What FoodAnthropology Is Reading Now, December 13, 2016

A brief digest of food and nutrition-related items that caught our attention recently. Got items you think we should include? Send links and brief descriptions to dberiss@gmail.com or hunterjo@gmail.com.

Just in time for Christmas, President-Elect Trump has nominated Ebenezer Scrooge to be Secretary of Labor in his new cabinet. Or at least, that is what Tom Philpott suggests in an article in Mother Jones. Over at Nation’s Restaurant News, Jonathan Maze writes that employers, and especially restaurant owners, are pleased by this nomination.

Policy think tanks and activists like to lay down briefing memos for new administrations. Over at the Stimson Center, Johanna Mendelson Forman and Lovely Umayam have written a brief memo indicating why global food security should be a high priority national security issue for the incoming administration. We are unsure, at this time, if Mr. Trump will take them up on the ideas presented in the memo, but you could use this with students to generate discussions about what, exactly, we mean by national security in the U.S.

On the domestic side of things, Nevin Cohen, Nicholas Freudenberg and Janet Poppendieck, over at the CUNY Urban Food Policy Institute, provide a list of food policy priorities for New York City-based activists. The list and explanations will be of interest to food activists and scholars elsewhere.

Another analysis of the current situation in the U.S. for food activists comes from Slow Food USA director Richard McCarthy in this article from the Courier-Journal and the linked Mighty Fine Farm and Food podcast.

Fabio Parasecoli explores the intersections of artisanal food, reviving traditions, nationalism, and politics in Poland in this interesting article in The Huffington Post. The revival of tradition and food nationalism is always on the verge of dangerous politics, it seems. There is also an excellent picture of sausage.

How do food activists grapple with questions of race and racism in the United States? Joshua Sbicca and Justin Sean Myers compare two food justice organizations, one in Oakland, the other in Brooklyn, to see how they deal with race and build political projects, in a recent article in the journal Environmental Sociology.

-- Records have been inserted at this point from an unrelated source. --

Ge -6.488 1.94 -0.099
Ge -3.276 1.964 -0.063
Ge -11.774 4.855 -0.069
Na -5.139 4.927 -0.104
Na -9.883 7.587 -0.112
Ge -13.16 7.772 -0.069
Ge -6.637 7.825 -0.095

Ge in place of one N atom (Ge25N35Na12, charge +1), loosely relaxed in r2SCAN:
72
Lattice="-9.8733 0 0 -4.9366 8.6671 0 0 0 -10.2494" pbc="T T T"
Ge -9.859 1.729 -8.764
N -3.139 2.068 -8.456
N -11.926 4.934 -8.487
N -7.825 4.928 -8.486
N -7.064 7.843 -8.491
N -12.69 7.851 -8.48
N -6.713 2.065 -8.447
N -4.936 4.522 -8.076
N -9.876 7.134 -8.122
Na -4.945 6.794 -7.905
Na -4.929 0.754 -7.84
Na -9.877 4.215 -7.784
Ge -7.964 0.863 -7.709
Ge -1.898 0.851 -7.727
Ge -6.533 3.78 -7.742
Ge -3.338 3.779 -7.745
Ge -11.544 6.606 -7.73
Ge -8.208 6.601 -7.733
N -7.775 0.725 -5.875
N -2.085 0.727 -5.888
N -6.975 3.613 -5.921
N -2.895 3.615 -5.925
N -11.922 6.498 -5.904
N -7.822 6.496 -5.909
N -4.933 7.155 -5.566
N -4.932 1.313 -5.518
N -9.872 4.192 -5.499
Na -9.86 1.857 -5.334
Na -4.927 4.844 -5.347
Na -9.867 7.661 -5.332
Ge -3.297 1.96 -5.155
Ge -11.554 4.82 -5.169
Ge -8.19 4.819 -5.169
Ge -13.147 7.711 -5.158
Ge -6.595 7.711 -5.166
Ge -6.567 1.961 -5.146
N -11.949 4.979 -3.353
N -7.8 4.975 -3.352
N -6.982 2.087 -3.33
N -2.89 2.089 -3.338
N -12.769 7.855 -3.33
N -6.982 7.851 -3.342
N -9.877 1.469 -3.048
Na -9.878 3.901 -2.989
N -4.938 4.376 -2.989
N -9.875 7.237 -3.017
Na -4.939 0.88 -2.845
Na -4.942 6.682 -2.728
Ge -8.215 0.867 -2.627
Ge -1.668 0.862 -2.635
Ge -6.585 3.765 -2.598
Ge -3.289 3.765 -2.602
Ge -11.524 6.644 -2.608
Ge -8.225 6.641 -2.61
Na -9.898 2.346 -0.951
N -1.991 0.792 -0.763
N -6.989 3.628 -0.775
N -2.88 3.627 -0.78
N -11.961 6.544 -0.797
N -7.784 6.535 -0.802
N -7.91 0.806 -0.743
N -9.875 4.537 -0.65
N -4.94 1.307 -0.55
N -4.936 7.155 -0.353
Na -4.929 4.844 -0.2
Na -9.867 7.632 -0.228
Ge -3.325 1.949 -0.069
Ge -6.552 1.952 -0.061
Ge -11.544 4.874 -0.069
Ge -8.206 4.868 -0.068
Ge -6.603 7.75 -0.057
Ge -13.147 7.754 -0.05

Ge in place of one N atom (Ge25N35Na12, charge +3), loosely relaxed in r2SCAN:
72
Lattice="-9.8733 0 0 -4.9366 8.6671 0 0 0 -10.2494" pbc="T T T"
N -4.937 7.821 -9.946
Ge -9.875 0.706 -8.857
N -6.748 2.133 -8.494
N -3.126 2.13 -8.489
N -11.888 4.898 -8.466
N -7.849 4.906 -8.47
N -12.524 7.843 -8.469
N -7.242 7.846 -8.476
N -4.934 4.523 -8.186
N -9.879 7.131 -8.183
Na -4.938 0.747 -7.926
Na -9.869 3.792 -7.904
Na -4.954 6.696 -7.808
Ge -7.814 0.863 -7.748
Ge -2.061 0.859 -7.745
Ge -6.52 3.822 -7.743
Ge -3.351 3.818 -7.74
Ge -11.472 6.534 -7.694
Ge -8.283 6.538 -7.694
N -7.816 0.786 -5.919
N -2.058 0.785 -5.915
N -6.935 3.653 -5.927
N -2.942 3.653 -5.922
N -11.907 6.51 -5.89
N -7.847 6.516 -5.889
N -4.936 1.316 -5.578
N -9.873 4.2 -5.595
N -4.939 7.201 -5.577
Na -9.869 1.894 -5.274
Na -4.934 4.882 -5.29
Na -9.873 7.684 -5.277
Ge -6.553 1.993 -5.173
Ge -3.319 1.992 -5.17
Ge -11.538 4.812 -5.187
Ge -8.211 4.813 -5.189
Ge -13.14 7.741 -5.197
Ge -6.611 7.744 -5.192
N -6.96 2.12 -3.36
N -2.91 2.12 -3.355
N -11.915 4.976 -3.37
N -7.831 4.978 -3.372
N -12.764 7.884 -3.365
N -6.982 7.889 -3.36
N -9.868 1.496 -2.983
Na -9.876 3.882 -2.904
N -4.938 4.468 -2.927
Na -4.94 6.758 -2.864
N -9.874 7.269 -2.904
Na -4.939 0.901 -2.84
Ge -8.184 0.901 -2.654
Ge -11.541 6.646 -2.654
Ge -8.205 6.648 -2.655
Ge -1.679 0.909 -2.648
Ge -6.586 3.803 -2.623
Ge -3.289 3.803 -2.62
N -12.101 6.457 -0.861
N -7.641 6.458 -0.864
N -7.83 0.818 -0.783
N -2.022 0.831 -0.77
Na -9.839 2.242 -0.799
N -6.986 3.638 -0.802
N -2.899 3.646 -0.796
N -4.932 1.277 -0.535
N -9.873 4.418 -0.503
Na -4.938 4.926 -0.274
Na -9.872 7.592 -0.293
Ge -6.515 1.991 -0.101
Ge -3.352 1.994 -0.097
Ge -11.561 4.843 -0.047
Ge -8.185 4.844 -0.048
Ge -12.953 7.809 -0.019
Ge -6.794 7.81 -0.018

Ge in place of one N atom (Ge25N35Na12, charge +5), loosely relaxed in r2SCAN:
72
Lattice="-9.8733 0 0 -4.9366 8.6671 0 0 0 -10.2494" pbc="T T T"
Ge -6.816 4.395 -8.833
N -12.054 5.112 -8.577
N -2.911 2.134 -8.509
N -7.026 7.91 -8.499
N -12.61 8.05 -8.479
N -7.027 2.349 -8.394
N -9.842 7.007 -8.265
Na -4.795 0.63 -8.187
N -9.899 1.564 -8.113
Na -9.882 3.905 -8.006
N -5.055 4.251 -8.041
Na -4.878 6.762 -7.955
Ge -1.665 0.929 -7.759
Ge -3.189 3.82 -7.81
Ge -8.27 0.973 -7.686
Ge -11.554 6.703 -7.732
Ge -8.207 6.772 -7.661
Ge -5.846 2.949 -6.992
N -2.172 0.745 -5.977
N -2.946 3.734 -5.976
N -7.881 0.799 -5.857
N -7.826 6.51 -5.885
N -11.897 6.601 -5.917
N -5.072 1.656 -5.847
N -4.945 7.218 -5.687
N -6.922 3.62 -5.647
N -9.886 4.25 -5.638
Na -9.959 1.943 -5.387
Na -9.883 7.841 -5.364
Ge -3.283 2.039 -5.266
Ge -11.517 4.91 -5.219
Na -4.915 5.006 -5.217
Ge -13.19 7.766 -5.179
Ge -6.575 7.778 -5.217
Ge -8.261 4.83 -5.145
Ge -6.775 1.912 -4.912
N -2.999 2.105 -3.435
N -11.922 5.027 -3.4
N -12.814 7.935 -3.353
N -6.959 7.906 -3.409
N -7.94 4.967 -3.234
N -6.928 2.069 -3.109
N -9.917 7.352 -3.078
N -9.918 1.526 -3.027
Na -10.01 3.769 -2.874
N -4.925 4.507 -2.934
Ge -1.704 0.927 -2.675
Ge -3.273 3.809 -2.693
Ge -11.566 6.725 -2.676
Ge -8.253 6.784 -2.734
Na -4.96 6.813 -2.705
Na -4.914 0.927 -2.595
Ge -6.537 3.849 -2.627
Ge -8.31 0.895 -2.542
N -2.12 0.748 -0.854
N -2.874 3.63 -0.871
N -7.878 6.614 -0.885
N -11.956 6.584 -0.843
N -7.94 0.82 -0.712
N -6.91 3.752 -0.622
Ge -8.422 4.913 -0.619
Na -4.747 4.916 -0.489
N -4.965 1.343 -0.304
N -9.954 4.177 -0.305
N -4.955 7.141 -0.295
Na -9.905 7.691 -0.292
Na -9.984 1.893 -0.205
Ge -3.283 1.989 -0.092
Ge -11.62 4.918 -0.124
Ge -6.627 7.777 -0.075
Ge -6.62 1.918 -0.033
Ge -13.158 7.784 -0.011

Ge in place of one N atom (Ge25N35Na12, charge -1), loosely relaxed in r2SCAN:
72
Lattice="-9.8733 0 0 -4.9366 8.6671 0 0 0 -10.2494" pbc="T T T"
Ge -9.864 2.016 -8.503
N -3.166 2.06 -8.45
N -11.966 4.975 -8.507
N -7.812 4.958 -8.495
N -12.68 7.896 -8.488
N -7.041 7.887 -8.478
N -6.698 2.053 -8.447
N -9.871 7.129 -8.109
N -4.944 4.538 -8.029
Na -4.932 6.845 -7.908
Na -4.933 0.753 -7.792
Ge -6.555 3.774 -7.753
Ge -3.331 3.779 -7.756
Ge -11.567 6.641 -7.75
Ge -8.175 6.636 -7.75
Ge -8.077 0.924 -7.731
Ge -1.784 0.933 -7.734
Na -9.892 4.401 -7.646
N -7.737 0.706 -5.888
N -2.132 0.706 -5.89
N -6.979 3.629 -5.918
N -2.894 3.63 -5.923
N -11.932 6.5 -5.917
N -7.81 6.497 -5.917
N -4.934 1.328 -5.486
N -4.935 7.155 -5.547
Na -9.867 1.92 -5.438
N -9.875 4.265 -5.371
Na -4.934 4.842 -5.383
Na -9.865 7.658 -5.336
Ge -6.583 1.966 -5.159
Ge -3.286 1.966 -5.162
Ge -13.141 7.729 -5.173
Ge -6.603 7.727 -5.174
Ge -11.566 4.841 -5.143
Ge -8.184 4.839 -5.141
N -6.992 2.112 -3.345
N -2.877 2.114 -3.348
N -11.971 5 -3.332
N -7.782 4.997 -3.328
N -12.763 7.856 -3.347
N -6.983 7.853 -3.348
N -9.874 1.473 -3.039
Na -9.882 3.864 -2.954
N -4.939 4.369 -3.011
N -9.873 7.248 -3.006
Na -4.938 0.896 -2.86
Na -4.939 6.682 -2.769
Ge -8.2 0.871 -2.645
Ge -1.675 0.869 -2.646
Ge -6.583 3.771 -2.586
Ge -3.294 3.771 -2.589
Ge -11.528 6.661 -2.586
Ge -8.219 6.659 -2.581
N -7.797 0.764 -0.827
N -2.082 0.758 -0.829
Na -9.873 2.151 -0.781
N -6.978 3.641 -0.764
N -2.9 3.641 -0.768
N -7.791 6.547 -0.772
N -11.956 6.551 -0.778
N -9.878 4.479 -0.68
N -4.937 1.353 -0.587
N -4.935 7.15 -0.421
Na -4.933 4.856 -0.162
Na -9.871 7.689 -0.216
Ge -6.554 1.948 -0.058
Ge -3.32 1.947 -0.061
Ge -11.531 4.867 -0.07
Ge -8.226 4.861 -0.066
Ge -13.165 7.794 -0.045
Ge -6.578 7.793 -0.041

Ge in place of one N atom (Ge25N35Na12, charge +2, atomic moments summing to 0.6 μB), loosely relaxed in r2SCAN:
72
Lattice="-9.8733 0 0 -4.9366 8.6671 0 0 0 -10.2494" pbc="T T T"
N -4.937 7.889 -9.932
Ge -9.875 0.928 -8.928
N -6.746 2.112 -8.468
N -3.128 2.112 -8.468
N -11.886 4.89 -8.467
N -7.855 4.896 -8.47
N -12.504 7.854 -8.472
N -7.255 7.858 -8.479
N -4.936 4.554 -8.153
N -9.877 7.11 -8.184
Na -4.94 0.731 -7.92
Na -9.872 3.776 -7.909
Na -4.951 6.792 -7.824
Ge -7.88 0.852 -7.732
Ge -1.997 0.852 -7.734
Ge -6.52 3.81 -7.748
Ge -3.353 3.808 -7.746
Ge -11.479 6.538 -7.703
Ge -8.273 6.54 -7.704
N -7.806 0.765 -5.896
N -2.065 0.765 -5.897
N -6.939 3.64 -5.927
N -2.936 3.642 -5.925
N -11.902 6.499 -5.892
N -7.848 6.503 -5.893
N -4.935 1.307 -5.568
N -9.872 4.183 -5.58
N -4.937 7.161 -5.541
Na -9.868 1.862 -5.299
Na -4.932 4.854 -5.307
Na -9.872 7.676 -5.274
Ge -6.556 1.979 -5.172
Ge -3.315 1.979 -5.172
Ge -11.54 4.804 -5.187
Ge -8.206 4.805 -5.188
Ge -13.138 7.725 -5.192
Ge -6.61 7.727 -5.191
N -6.962 2.114 -3.359
N -2.907 2.118 -3.358
N -11.919 4.971 -3.367
N -7.825 4.972 -3.368
N -12.759 7.87 -3.364
N -6.988 7.875 -3.365
N -9.871 1.474 -3.001
Na -9.874 3.879 -2.94
N -4.937 4.456 -2.929
Na -4.942 6.75 -2.881
N -9.873 7.258 -2.898
Na -4.937 0.896 -2.822
Ge -8.181 0.887 -2.653
Ge -1.688 0.892 -2.651
Ge -6.585 3.791 -2.613
Ge -3.289 3.793 -2.612
Ge -11.544 6.64 -2.636
Ge -8.2 6.641 -2.638
Na -9.85 2.292 -0.858
N -12.128 6.46 -0.852
N -7.609 6.458 -0.857
N -7.785 0.801 -0.813
N -2.084 0.807 -0.811
N -6.984 3.638 -0.79
N -2.898 3.644 -0.787
N -9.873 4.483 -0.563
N -4.936 1.296 -0.527
Na -4.937 4.957 -0.255
Na -9.869 7.606 -0.28
Ge -6.525 1.984 -0.079
Ge -3.347 1.986 -0.08
Ge -8.186 4.853 -0.051
Ge -11.559 4.852 -0.049
Ge -12.984 7.825 -0.006
Ge -6.763 7.827 -0.008

Ge in place of one N atom (Ge25N35Na12, charge +4, atomic moments summing to 0.7 μB), loosely relaxed in r2SCAN:
72
Lattice="-9.8733 0 0 -4.9366 8.6671 0 0 0 -10.2494" pbc="T T T"
N -12.061 5.127 -8.58
N -2.927 2.159 -8.493
Ge -6.99 4.544 -8.498
N -7.052 7.921 -8.498
N -12.604 8.056 -8.49
N -7.063 2.394 -8.416
N -9.829 6.99 -8.263
Na -4.77 0.589 -8.225
N -9.911 1.555 -8.139
Na -9.96 3.88 -8.022
N -5.093 4.296 -8.026
Na -4.863 6.807 -7.981
Ge -1.677 0.931 -7.757
Ge -3.208 3.854 -7.808
Ge -8.274 0.979 -7.718
Ge -11.542 6.713 -7.735
Ge -8.196 6.746 -7.617
Ge -5.818 2.915 -7.037
N -2.149 0.766 -5.96
N -2.95 3.742 -5.974
N -7.899 0.777 -5.893
N -5.062 1.632 -5.881
N -11.908 6.596 -5.92
N -7.883 6.582 -5.817
N -6.929 3.607 -5.715
N -9.881 4.269 -5.693
N -4.969 7.218 -5.696
Na -9.951 1.963 -5.374
Ge -3.281 2.045 -5.261
Na -9.903 7.842 -5.331
Ge -8.253 4.848 -5.181
Ge -11.506 4.907 -5.216
Na -4.937 4.999 -5.249
Ge -13.208 7.75 -5.186
Ge -6.586 7.792 -5.178
Ge -6.788 1.895 -4.976
N -2.998 2.105 -3.429
N -11.891 5.008 -3.392
N -12.827 7.909 -3.36
N -6.951 7.903 -3.367
N -7.899 4.973 -3.344
N -6.914 2.024 -3.192
N -9.912 1.543 -3.022
N -4.933 4.476 -2.993
N -9.896 7.343 -3.047
Na -9.928 3.815 -2.776
Ge -1.698 0.931 -2.66
Ge -6.568 3.818 -2.692
Ge -3.284 3.818 -2.691
Ge -11.553 6.718 -2.676
Ge -8.237 6.72 -2.713
Na -4.96 6.766 -2.671
Ge -8.295 0.892 -2.56
Na -4.91 0.923 -2.577
N -6.951 3.645 -0.864
N -2.888 3.655 -0.86
N -7.829 6.571 -0.88
N -2.103 0.771 -0.833
N -11.944 6.584 -0.846
N -7.908 0.813 -0.733
Ge -8.261 4.869 -0.353
Na -4.877 4.852 -0.412
N -4.965 1.334 -0.271
N -9.911 4.224 -0.34
N -4.944 7.137 -0.275
Na -9.872 7.655 -0.312
Na -9.952 1.921 -0.23
Ge -6.618 1.988 -0.071
Ge -3.288 2.004 -0.085
Ge -11.586 4.92 -0.127
Ge -6.625 7.776 -0.08
Ge -13.143 7.787 -0.029

Ge in place of one Na atom (Ge25N36Na11, charge +3), loosely relaxed in r2SCAN:
72
Lattice="-9.8733 0 0 -4.9366 8.6671 0 0 0 -10.2494" pbc="T T T"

The most recent issue of Human Organization, from the Society for Applied Anthropology, has two articles that could be of interest to our readers. First, Drew Gerkey examines the management of “common resource pools,” in this case reindeer herds and salmon fisheries, in post-Soviet collectives in Kamchatka. This has some important environmental and economic implications that should be of comparative values elsewhere. Second, Kathryn S. Oths, Frank J. Manzella, Brooke Sheldon, and Katy M. Groves draw on research in Alabama in order to look into why different kinds of farmers markets appeal to different sorts of people. This has implications for both the future of markets and for the future of the food movement.

We recently received notification of a new book by Robert Biel, Sustainable Food Systems: The Role of the City (2016, UCL Press). The book is about urban agriculture and food security and we have not read it…but you can download it for free, here. Biel teaches political ecology at University College London.

There are end-of-year best-of lists everywhere and Civil Eats has one that focuses on their favorite food and farm books of the year. It is an intriguing selection.

On the weird side of things, there is this blog posting and video in which Abbie Fentress Swanson enthusiastically describes her food finds at convenience stores in Japan. The selection is, of course, rather different from what one finds in U.S. convenience stores. Swanson provides some context for understanding Japanese enthusiasm for these stores. But watch the video: the food, wrapped in plastic, encased in what looks like soggy bread, is vaguely gray and old…and has, at least through the computer, exactly the same visual appeal as convenience store food in the U.S.